What you will do: Output every record again so that it matches the original word for word.

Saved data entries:
Relaxed structures: InAlSb2

In InAlSb2, one Sb atom in 18 (site 5 of 6) was replaced by Si, Se or Sn. All runs used one cell of 36 atoms, in which the atoms and the lattice relaxed.

Si substituting for Sb (site 5 of 6) in InAlSb2 (P3m1), 1 in 18, relaxed in PBEsol (VASP):
{"group": "P31m", "cell": {"a": 7.73, "c": 21.836}, "sites": [["Al", "3c", 0, 0.3321, 0.4956], ["Al", "3c", 0, 0.333, 0.0086], ["Al", "3c", 0, 0.6882, 0.17], ["In", "1a", 0, 0, 0.3173], ["In", "1a", 0, 0, 0.839], ["In", "2b", "1/3", "2/3", 0.3283], ["In", "2b", "1/3", "2/3", 0.8388], ["In", "3c", 0, 0.6665, 0.6627], ["Sb", "1a", 0, 0, 0.7103], ["Sb", "2b", "1/3", "2/3", 0.1998], ["Sb", "2b", "1/3", "2/3", 0.7103], ["Sb", "3c", 0, 0.3265, 0.3741], ["Sb", "3c", 0, 0.3336, 0.886], ["Sb", "3c", 0, 0.6658, 0.5337], ["Sb", "3c", 0, 0.6668, 0.046], ["Si", "1a", 0, 0, 0.1989]]}

Se substituting for Sb (site 5 of 6) in InAlSb2 (P3m1), 1 in 18, spin-polarized, relaxed in PBEsol (VASP):
{"group": "P31m", "cell": {"a": 7.76, "c": 21.966}, "sites": [["Al", "3c", 0, 0.3318, 0.4975], ["Al", "3c", 0, 0.3349, 0.0059], ["Al", "3c", 0, 0.6742, 0.165], ["In", "1a", 0, 0, 0.3292], ["In", "1a", 0, 0, 0.8387], ["In", "2b", "1/3", "2/3", 0.33], ["In", "2b", "1/3", "2/3", 0.8375], ["In", "3c", 0, 0.6672, 0.6636], ["Sb", "1a", 0, 0, 0.7107], ["Sb", "2b", "1/3", "2/3", 0.202], ["Sb", "2b", "1/3", "2/3", 0.7099], ["Sb", "3c", 0, 0.3336, 0.3758], ["Sb", "3c", 0, 0.3345, 0.8847], ["Sb", "3c", 0, 0.6659, 0.5346], ["Sb", "3c", 0, 0.6693, 0.0437], ["Se", "1a", 0, 0, 0.2002]]}

Sn substituting for Sb (site 5 of 6) in InAlSb2 (P3m1), 1 in 18, relaxed in PBEsol (VASP):
{"group": "P31m", "cell": {"a": 7.774, "c": 21.906}, "sites": [["Al", "3c", 0, 0.3321, 0.0066], ["Al", "3c", 0, 0.3337, 0.4975], ["Al", "3c", 0, 0.6688, 0.1669], ["In", "1a", 0, 0, 0.3254], ["In", "1a", 0, 0, 0.8379], ["In", "2b", "1/3", "2/3", 0.3295], ["In", "2b", "1/3", "2/3", 0.8385], ["In", "3c", 0, 0.6664, 0.6635], ["Sb", "1a", 0, 0, 0.7097], ["Sb", "2b", "1/3", "2/3", 0.2008], ["Sb", "2b", "1/3", "2/3", 0.7102], ["Sb", "3c", 0, 0.3308, 0.3761], ["Sb", "3c", 0, 0.3328, 0.8845], ["Sb", "3c", 0, 0.665, 0.0434], ["Sb", "3c", 0, 0.6669, 0.5348], ["Sn", "1a", 0, 0, 0.1986]]}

Solution for this problem:
Relaxed structures: InAlSb2

In InAlSb2, one Sb atom in 18 (site 5 of 6) was replaced by Si, Se or Sn. All runs used one cell of 36 atoms, in which the atoms and the lattice relaxed.

Si substituting for Sb (site 5 of 6) in InAlSb2 (P3m1), 1 in 18, relaxed in PBEsol (VASP):
{"group": "P31m", "cell": {"a": 7.73, "c": 21.836}, "sites": [["Al", "3c", 0, 0.3321, 0.4956], ["Al", "3c", 0, 0.333, 0.0086], ["Al", "3c", 0, 0.6882, 0.17], ["In", "1a", 0, 0, 0.3173], ["In", "1a", 0, 0, 0.839], ["In", "2b", "1/3", "2/3", 0.3283], ["In", "2b", "1/3", "2/3", 0.8388], ["In", "3c", 0, 0.6665, 0.6627], ["Sb", "1a", 0, 0, 0.7103], ["Sb", "2b", "1/3", "2/3", 0.1998], ["Sb", "2b", "1/3", "2/3", 0.7103], ["Sb", "3c", 0, 0.3265, 0.3741], ["Sb", "3c", 0, 0.3336, 0.886], ["Sb", "3c", 0, 0.6658, 0.5337], ["Sb", "3c", 0, 0.6668, 0.046], ["Si", "1a", 0, 0, 0.1989]]}

Se substituting for Sb (site 5 of 6) in InAlSb2 (P3m1), 1 in 18, spin-polarized, relaxed in PBEsol (VASP):
{"group": "P31m", "cell": {"a": 7.76, "c": 21.966}, "sites": [["Al", "3c", 0, 0.3318, 0.4975], ["Al", "3c", 0, 0.3349, 0.0059], ["Al", "3c", 0, 0.6742, 0.165], ["In", "1a", 0, 0, 0.3292], ["In", "1a", 0, 0, 0.8387], ["In", "2b", "1/3", "2/3", 0.33], ["In", "2b", "1/3", "2/3", 0.8375], ["In", "3c", 0, 0.6672, 0.6636], ["Sb", "1a", 0, 0, 0.7107], ["Sb", "2b", "1/3", "2/3", 0.202], ["Sb", "2b", "1/3", "2/3", 0.7099], ["Sb", "3c", 0, 0.3336, 0.3758], ["Sb", "3c", 0, 0.3345, 0.8847], ["Sb", "3c", 0, 0.6659, 0.5346], ["Sb", "3c", 0, 0.6693, 0.0437], ["Se", "1a", 0, 0, 0.2002]]}

Sn substituting for Sb (site 5 of 6) in InAlSb2 (P3m1), 1 in 18, relaxed in PBEsol (VASP):
{"group": "P31m", "cell": {"a": 7.774, "c": 21.906}, "sites": [["Al", "3c", 0, 0.3321, 0.0066], ["Al", "3c", 0, 0.3337, 0.4975], ["Al", "3c", 0, 0.6688, 0.1669], ["In", "1a", 0, 0, 0.3254], ["In", "1a", 0, 0, 0.8379], ["In", "2b", "1/3", "2/3", 0.3295], ["In", "2b", "1/3", "2/3", 0.8385], ["In", "3c", 0, 0.6664, 0.6635], ["Sb", "1a", 0, 0, 0.7097], ["Sb", "2b", "1/3", "2/3", 0.2008], ["Sb", "2b", "1/3", "2/3", 0.7102], ["Sb", "3c", 0, 0.3308, 0.3761], ["Sb", "3c", 0, 0.3328, 0.8845], ["Sb", "3c", 0, 0.665, 0.0434], ["Sb", "3c", 0, 0.6669, 0.5348], ["Sn", "1a", 0, 0, 0.1986]]}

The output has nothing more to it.